Vocal critics of the pro-democracy Occupy movement have been elected as Hong Kong’s representatives in China’s top legislature despite the pro-democracy camp’s efforts to push them out.
The elections for Hong Kong deputies to the National People’s Congress took place on Tuesday morning. 36 representatives were chosen by around 1,989 voters in Hong Kong.
Around 300 of the voters are part of pro-democracy camp. Each voter selects 36 people out of 49. The camp produced a list of recommended candidates in order to divert votes from “unwanted” candidates.
Occupy critics lawyer Maggie Chan, activist Stanley Ng and businessman Peter Wong still won seats despite being on the “unwanted” list.
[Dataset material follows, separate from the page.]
First-principles data

Crystal & System & Functional & Remark & Q$_{Bader}$ of Si (ground state) [e] & net Bader charge of the core-ionized silicon atom, core-hole charge included [e] & Extra electrons in the adsorbate's Bader volumes with the core hole relative to the ground state (overestimate of charge transfer) \\
\hline
amorphous SiO$_2$ surface with OH at an areal density of 4.1 nm⁻² & Si atom (in Cl5Si2; bonded to 2 Cl and Si, and to O of the surface) of the adsorbed product of the step O-H* + Si2Cl6 → O-Si(SiCl3)Cl2* + HCl (SiCl3 = trichlorosilyl), 0.69 nm⁻² coverage & r2SCAN on r2SCAN+rVV10 geometries & one small patch, and a learned potential made the glass; the surface is metastable, as it has a lower form; the product may have lower forms & 2.40 & 1.70 & 0.21 \\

But Wong obtained the least number of votes out of the 36 elected candidates.
Pro-Beijing heavyweights Tam Yiu-chung and Cheng Yiu-tong also won despite being on the unwanted list.
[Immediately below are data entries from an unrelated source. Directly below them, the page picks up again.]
{"compound": "In9Ir2Ba", "space_group": "P6/mmm", "system": "(11-20) slab, terminated by a half-occupied layer of In, with 2 In and BaIr2In3 beneath", "method": "DFT (r2SCAN)", "tensile surface stress averaged over directions [N/m]": 1.0}
{"compound": "Al2Pt3La", "space_group": "P6/mmm", "system": "(11-21) slab, terminated by a half-occupied layer of Pt, with LaPt2Al2 beneath", "method": "DFT (r2SCAN)", "tensile surface stress averaged over directions [N/m]": 2.0}
{"compound": "B2 YIr", "space_group": "Pm-3m", "system": "(100) surface, ending in half a plane of Ir over Y", "method": "DFT (r2SCAN)", "tensile surface stress averaged over directions [N/m]": 0.1}
{"compound": "Ba2Pd2Ga3", "space_group": "C2/m", "system": "(100) surface, ending in Ga over Ba", "method": "DFT (r2SCAN)", "tensile surface stress averaged over directions [N/m]": 0.4}
{"compound": "Pt7Ca10Si3", "space_group": "P63/mcm", "system": "(0001) slab, terminated by a half-occupied layer of Ca, with 3 Pt beneath", "method": "DFT (r2SCAN)", "tensile surface stress averaged over directions [N/m]": 0.8}
{"compound": "Rb4Fe2O5", "space_group": "C2/c", "system": "(010) surface, ending in Rb over Rb and 2 O", "method": "r²SCAN+U", "tensile surface stress averaged over directions [N/m]": 0.6}
{"compound": "Co4Ir5", "space_group": "Immm", "system": "(001) surface, ending in half a plane of Ir over Co2Ir", "method": "DFT (r2SCAN)", "tensile surface stress averaged over directions [N/m]": 1.8}
{"compound": "Hf2ZrAl", "space_group": "P4/mmm", "system": "(101) surface, ending in half a plane of HfAl over HfZr", "method": "DFT (r2SCAN)", "tensile surface stress averaged over directions [N/m]": 2.0}
{"compound": "C28H28CdCl2N8", "space_group": "P-1", "system": "(1 0 0) slab, terminated by a half-occupied layer of H, with CH, CH (out of C2H3Cl), C (out of 3 C), H, C, CH, 2 C (out of 3 C), CH2Cl (out of C2H3Cl), H, H, H, C2N2, a half-occupied layer of H and H beneath", "method": "r²SCAN+rVV10", "tensile surface stress averaged over directions [N/m]": 0.0}
{"compound": "Rh4La5", "space_group": "Pnma", "system": "(1 0 0) slab, Rh-terminated, with 2 La and 2 La beneath", "method": "DFT (r2SCAN)", "tensile surface stress averaged over directions [N/m]": 0.8}
{"compound": "Ta5S8", "space_group": "P63/mmc", "system": "(0001) slab, terminated by a half-occupied layer of Ta, with 4 S beneath", "method": "DFT (r2SCAN)", "tensile surface stress averaged over directions [N/m]": -0.2}
{"compound": "K2CdCr2O8·2H2O", "space_group": "P-1", "system": "(110) surface, ending in O over O and H", "method": "DFT (r2SCAN)", "tensile surface stress averaged over directions [N/m]": 0.4}
{"compound": "silver orthovanadate", "space_group": "C2/c", "system": "(1 1 -1) slab, terminated by a half-occupied layer of Ag, with O beneath", "method": "DFT (r2SCAN)", "tensile surface stress averaged over directions [N/m]": 1.0}
{"compound": "Al4Cr3", "space_group": "I4/mmm", "system": "(1 0 1) slab, Al-terminated, with Cr and Al beneath", "method": "DFT (r2SCAN)", "tensile surface stress averaged over directions [N/m]": 1.4}
{"compound": "NbP2S8", "space_group": "P-4n2", "system": "(0 0 1) slab, terminated by 2 S, with P beneath", "method": "DFT (r2SCAN)", "tensile surface stress averaged over directions [N/m]": -0.1}
{"compound": "CdMgTe2", "space_group": "P-4m2", "system": "(1 1 2) slab, CdMgTe2-terminated, with CdMgTe2 beneath", "method": "r²SCAN+rVV10", "tensile surface stress averaged over directions [N/m]": 0.3}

However, former Law Society of Hong Kong president Ambrose Lam, also one of the pro-democracy camp’s undesirables, was unable to secure a seat.
Wong Kwan-yu, the former president of the Hong Kong Federation of Education Workers, also failed to win a seat. It was the first time that the Federation has not had a representative since 1998.
Executive Council convenor Bernard Chan – who has served on China’s top legislature since 2008 – received the most votes out of all Hong Kong candidates with 1693 votes.
All other incumbent deputies – including Executive Councillor Ip Kwok-him, pro-Beijing lawmakers Ng Leung-Sing and Ma Fung-kwok – who took part in the elections were successfully re-elected, with the exception of “patriotic singer” Cheung Ming-man of the Hong Kong Chinese Importers’ and Exporters’ Association, who lost with 522 votes.
There are 11 new deputies, including Hong Kong Exchanges and Clearing board member Vincent Lee, former head of Constitutional and Mainland Affairs Bureau Raymond Tam, Tam Yiu-chung and Maggie Chan.
Last week, Civic Party lawmaker Kwok Ka-ki and nine others were disqualified from running in the election.